# [What you will do]
Once the line with "2. WAlS4 (space" is found in the entries below, print it and each following line exactly, stopping after the line with "6. A15 V3Au, +1.5%"; print nothing else.

# [Exercise material]
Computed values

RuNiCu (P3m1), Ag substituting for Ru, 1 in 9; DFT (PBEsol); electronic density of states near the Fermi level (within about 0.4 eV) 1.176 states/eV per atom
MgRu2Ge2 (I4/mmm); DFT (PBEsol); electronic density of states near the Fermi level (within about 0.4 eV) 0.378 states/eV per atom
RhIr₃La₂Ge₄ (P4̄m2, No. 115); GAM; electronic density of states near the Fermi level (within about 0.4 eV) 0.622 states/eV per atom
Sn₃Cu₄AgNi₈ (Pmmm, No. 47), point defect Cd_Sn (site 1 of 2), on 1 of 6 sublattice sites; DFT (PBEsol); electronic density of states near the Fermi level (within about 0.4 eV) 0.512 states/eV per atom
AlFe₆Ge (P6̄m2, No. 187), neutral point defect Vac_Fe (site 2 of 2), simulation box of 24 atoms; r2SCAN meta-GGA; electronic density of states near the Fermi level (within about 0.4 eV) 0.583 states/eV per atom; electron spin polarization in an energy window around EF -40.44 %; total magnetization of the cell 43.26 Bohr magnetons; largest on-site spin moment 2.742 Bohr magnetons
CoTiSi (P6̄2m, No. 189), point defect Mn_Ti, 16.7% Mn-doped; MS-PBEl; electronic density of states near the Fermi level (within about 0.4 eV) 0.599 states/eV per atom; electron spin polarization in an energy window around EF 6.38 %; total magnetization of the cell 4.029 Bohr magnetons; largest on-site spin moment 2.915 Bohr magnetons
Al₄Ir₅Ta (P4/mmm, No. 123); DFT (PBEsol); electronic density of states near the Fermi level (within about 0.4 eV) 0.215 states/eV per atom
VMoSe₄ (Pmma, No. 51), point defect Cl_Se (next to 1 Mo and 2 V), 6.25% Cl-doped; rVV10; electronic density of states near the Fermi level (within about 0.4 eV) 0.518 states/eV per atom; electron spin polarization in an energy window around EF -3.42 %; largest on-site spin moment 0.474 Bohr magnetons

--

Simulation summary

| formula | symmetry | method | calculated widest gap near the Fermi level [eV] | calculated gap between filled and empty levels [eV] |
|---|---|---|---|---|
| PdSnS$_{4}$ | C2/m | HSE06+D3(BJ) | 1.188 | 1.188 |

...

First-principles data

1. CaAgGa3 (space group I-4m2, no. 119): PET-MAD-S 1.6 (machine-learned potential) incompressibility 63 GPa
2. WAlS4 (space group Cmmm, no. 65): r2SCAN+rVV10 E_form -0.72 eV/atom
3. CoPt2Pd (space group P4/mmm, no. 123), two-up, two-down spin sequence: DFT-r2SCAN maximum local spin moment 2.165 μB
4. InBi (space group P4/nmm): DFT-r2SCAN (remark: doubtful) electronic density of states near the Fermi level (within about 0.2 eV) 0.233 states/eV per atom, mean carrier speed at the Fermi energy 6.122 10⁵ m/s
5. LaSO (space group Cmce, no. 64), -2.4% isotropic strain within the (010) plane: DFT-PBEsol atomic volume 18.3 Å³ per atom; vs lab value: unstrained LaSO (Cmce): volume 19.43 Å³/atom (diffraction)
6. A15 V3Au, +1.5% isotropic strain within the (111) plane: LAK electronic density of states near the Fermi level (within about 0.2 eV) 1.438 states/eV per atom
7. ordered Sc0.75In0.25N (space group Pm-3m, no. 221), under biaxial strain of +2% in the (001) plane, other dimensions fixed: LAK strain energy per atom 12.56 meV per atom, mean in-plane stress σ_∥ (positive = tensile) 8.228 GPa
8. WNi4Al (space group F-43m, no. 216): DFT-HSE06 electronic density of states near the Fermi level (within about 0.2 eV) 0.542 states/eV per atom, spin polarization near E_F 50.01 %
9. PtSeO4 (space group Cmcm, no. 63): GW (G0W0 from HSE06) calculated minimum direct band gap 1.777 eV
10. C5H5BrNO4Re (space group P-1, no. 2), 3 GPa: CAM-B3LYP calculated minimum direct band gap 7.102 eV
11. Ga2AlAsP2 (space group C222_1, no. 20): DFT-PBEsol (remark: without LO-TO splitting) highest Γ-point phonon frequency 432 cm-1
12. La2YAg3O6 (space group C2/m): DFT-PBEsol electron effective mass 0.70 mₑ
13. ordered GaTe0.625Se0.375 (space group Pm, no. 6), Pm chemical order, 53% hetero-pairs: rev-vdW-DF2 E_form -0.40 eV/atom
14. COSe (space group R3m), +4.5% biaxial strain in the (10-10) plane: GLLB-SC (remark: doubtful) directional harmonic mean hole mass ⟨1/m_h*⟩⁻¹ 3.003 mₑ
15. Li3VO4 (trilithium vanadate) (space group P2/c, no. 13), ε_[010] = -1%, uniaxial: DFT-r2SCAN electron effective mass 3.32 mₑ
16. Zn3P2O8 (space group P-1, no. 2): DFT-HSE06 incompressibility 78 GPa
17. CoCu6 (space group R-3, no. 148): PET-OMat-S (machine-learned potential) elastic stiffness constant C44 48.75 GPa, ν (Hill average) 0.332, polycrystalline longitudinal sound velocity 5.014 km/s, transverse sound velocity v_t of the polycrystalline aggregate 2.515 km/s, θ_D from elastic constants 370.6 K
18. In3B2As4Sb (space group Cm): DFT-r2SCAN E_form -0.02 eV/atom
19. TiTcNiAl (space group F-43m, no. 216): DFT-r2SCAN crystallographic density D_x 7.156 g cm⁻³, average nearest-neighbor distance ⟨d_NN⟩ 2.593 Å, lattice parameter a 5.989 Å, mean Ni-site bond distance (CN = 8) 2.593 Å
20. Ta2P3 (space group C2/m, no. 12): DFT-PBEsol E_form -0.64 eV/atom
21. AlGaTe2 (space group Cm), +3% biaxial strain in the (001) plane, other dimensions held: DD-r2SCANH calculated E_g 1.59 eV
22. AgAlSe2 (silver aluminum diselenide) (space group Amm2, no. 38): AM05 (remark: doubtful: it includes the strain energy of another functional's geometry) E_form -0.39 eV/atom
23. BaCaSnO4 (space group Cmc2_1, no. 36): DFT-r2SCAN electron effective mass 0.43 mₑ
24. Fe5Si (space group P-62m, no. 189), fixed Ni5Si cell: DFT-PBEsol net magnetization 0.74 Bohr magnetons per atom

# [Solution]
2. WAlS4 (space group Cmmm, no. 65): r2SCAN+rVV10 E_form -0.72 eV/atom
3. CoPt2Pd (space group P4/mmm, no. 123), two-up, two-down spin sequence: DFT-r2SCAN maximum local spin moment 2.165 μB
4. InBi (space group P4/nmm): DFT-r2SCAN (remark: doubtful) electronic density of states near the Fermi level (within about 0.2 eV) 0.233 states/eV per atom, mean carrier speed at the Fermi energy 6.122 10⁵ m/s
5. LaSO (space group Cmce, no. 64), -2.4% isotropic strain within the (010) plane: DFT-PBEsol atomic volume 18.3 Å³ per atom; vs lab value: unstrained LaSO (Cmce): volume 19.43 Å³/atom (diffraction)
6. A15 V3Au, +1.5% isotropic strain within the (111) plane: LAK electronic density of states near the Fermi level (within about 0.2 eV) 1.438 states/eV per atom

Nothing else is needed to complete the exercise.